Looking like a geriatric orangutan dipped in teriyaki sauce and dehydrated under a heat lamp, Arnold Schwarzenegger went biking in California on Sunday and threw a little Austrian shade at Maria Shriver by wearing an “I Survived Maria” t-shirt. TMZ says that the shirts were made by Maria’s office as a farewell joke when the Governator left office in 2007. Some ho (aka the latest maid while Arnold I’ll be backdoored her on the kitchen island) used a Sharpie to cross out 2007 and write in “1997,” which was the year that Maria started riding on that strudel muscle bag.
Apparently, Maria and Arnold have been playing nice during their divorce settlement negotiations and they talk every day, but wearing this shirt is still a mess. Arnold is just a pile of wet dumb. Not because he got caught barebacking a baby out of the maid and shouldn’t kick at Maria while she’s down. That’s not why. You know I’m a disciple of cunt shade.

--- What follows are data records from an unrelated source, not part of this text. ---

DFT results

## Sc2Ag3 intermetallic (I4/mmm)
r²SCAN results
V/N: 19.1 Å^3/atom

## Ge2Sb2Po5 (P-3m1)
r2SCAN+D4 results
ΔEf: 0.03 eV per atom

## MgAl2O4 (P21/m)
r²SCAN results
V/N: 12.1 Å^3/atom
experiment: MgAl2O4 (Fd-3m): volume = 9.42 Å³/atom (diffraction)

## Sr3ZrO5 (P-6m2)
r²SCAN results
mass density: 4.89 g/cm3
E_hull (compound itself excluded from the hull): 262 meV atom⁻¹
crystal binding energy relative to isolated atoms: 5.86 eV per atom

## Zn3FeO4 (C222)
r2SCAN+U results
largest atom-resolved magnetic moment: 3.38 Bohr magnetons
magnetization: 0.00 T
absolute spin polarisation at the Fermi level: 0.00 %
energy of the lowest non-ferromagnetic order relative to the ferromagnetic state: -32 meV per magnetic atom

## PtGeO3 (C2/c)
r²SCAN results
V/N: 10.6 Å^3/atom

## TaMoCrC (tantalum molybdenum chromium carbide) (P4/nmm)
r²SCAN results
V/N: 13.1 Å^3/atom

## BPTeSe3 (P1)
r2SCAN+rVV10 results
computed Eg (direct): 0.14 eV

## Ca2Fe2TaN5 (calcium iron tantalum nitride) (P21)
HSE results
ΔEf: -0.82 eV per atom

## SrNiAg intermetallic (I4/mmm)
r²SCAN results
V/N: 23.2 Å^3/atom

## CoPd5Ge3 (cobalt palladium germanide) (Amm2)
r²SCAN results
mass density: 10.07 g/cm3
E_hull (compound itself excluded from the hull): 66 meV atom⁻¹
crystal binding energy relative to isolated atoms: 4.48 eV per atom
N(EF): 0.17 per eV per atom

## CaMg4Te5 (calcium magnesium telluride) (I4/mmm)
HSE results
computed Eg (direct): 1.49 eV
computed band-gap energy (incl. SOC): 0.90 eV

## Ti2RuO6 (titanium ruthenium oxide) (P-421m)
a test of r2SCAN+U's magnetic order (no splitting calculated) results
remark: not an altermagnet, but too close in energy to one to be ranked
average altermagnetic spin splitting (HSE06): 0.000 eV

## MnFe3O10P2 (P-1)
r2SCAN+U results
computed Eg (direct): 1.02 eV

## (CH4ON2)2(As4O6) (P42/nmc)
HSE06+D3 results
computed Eg (direct): 5.18 eV
mass density: 2.17 g/cm3
E_hull (compound itself excluded from the hull): 84 meV atom⁻¹

## In2CuNiCo2Zr2 (P-4m2), double counting: fixed, bands: r2scan, kelvin: 600
r2SCAN+DMFT at 600 K with a fixed double counting results
magnetic-ion character at the poorer band edge in DMFT, set to 0 if gapless or if a wide band determines the gap: 0.00 %

## Mn13Si2 (manganese silicide) (Cmmm)
r²SCAN results
largest atom-resolved magnetic moment: 3.45 Bohr magnetons
magnetization: 0.21 T
absolute spin polarisation at the Fermi level: 14 %

## Sc4N (P2/m)
r²SCAN results
V/N: 19.7 Å^3/atom

## ScPdAs (scandium palladium arsenide) (Pnma)
r²SCAN results
net magnetic moment μ: 0.00 Bohr magnetons per atom

## Zr8MnRu3O2 (zirconium manganese ruthenium oxide) (R-3m), (0001) surface plane
r²SCAN results
γ_surf: 1.91 J/m^2

## Mg4Y2C3Se (P63/mmc)
r²SCAN results
mass density: 4.03 g/cm3
E_hull (compound itself excluded from the hull): 90 meV atom⁻¹
crystal binding energy relative to isolated atoms: 4.53 eV per atom

## Bi2CaSiO6 (Cmc21)
r²SCAN results
V/N: 14.4 Å^3/atom

## beta-ZnP2 (P21/c)
LAK results
net magnetic moment μ: 0.00 Bohr magnetons per atom

## Mn2Zr5O12 (manganese zirconium oxide) (P-1)
r2SCAN+U results
V/N: 12.1 Å^3/atom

Arnold is as dumb as tumah skin for wearing that shirt, because he’s still in the middle of divorce negotiations and he’s already bragging like he’s sashayed away without a dime missing from his wallet. Arnold hasn’t survived shit yet. Just for that, I hope Maria takes everything including that shirt. Then I hope she cuts that shirt into a pussy pastie and crosses out the word “Maria” and writes “AHHHHHHNALD.” Or “Tumaaaaah.” They basically mean the same thing.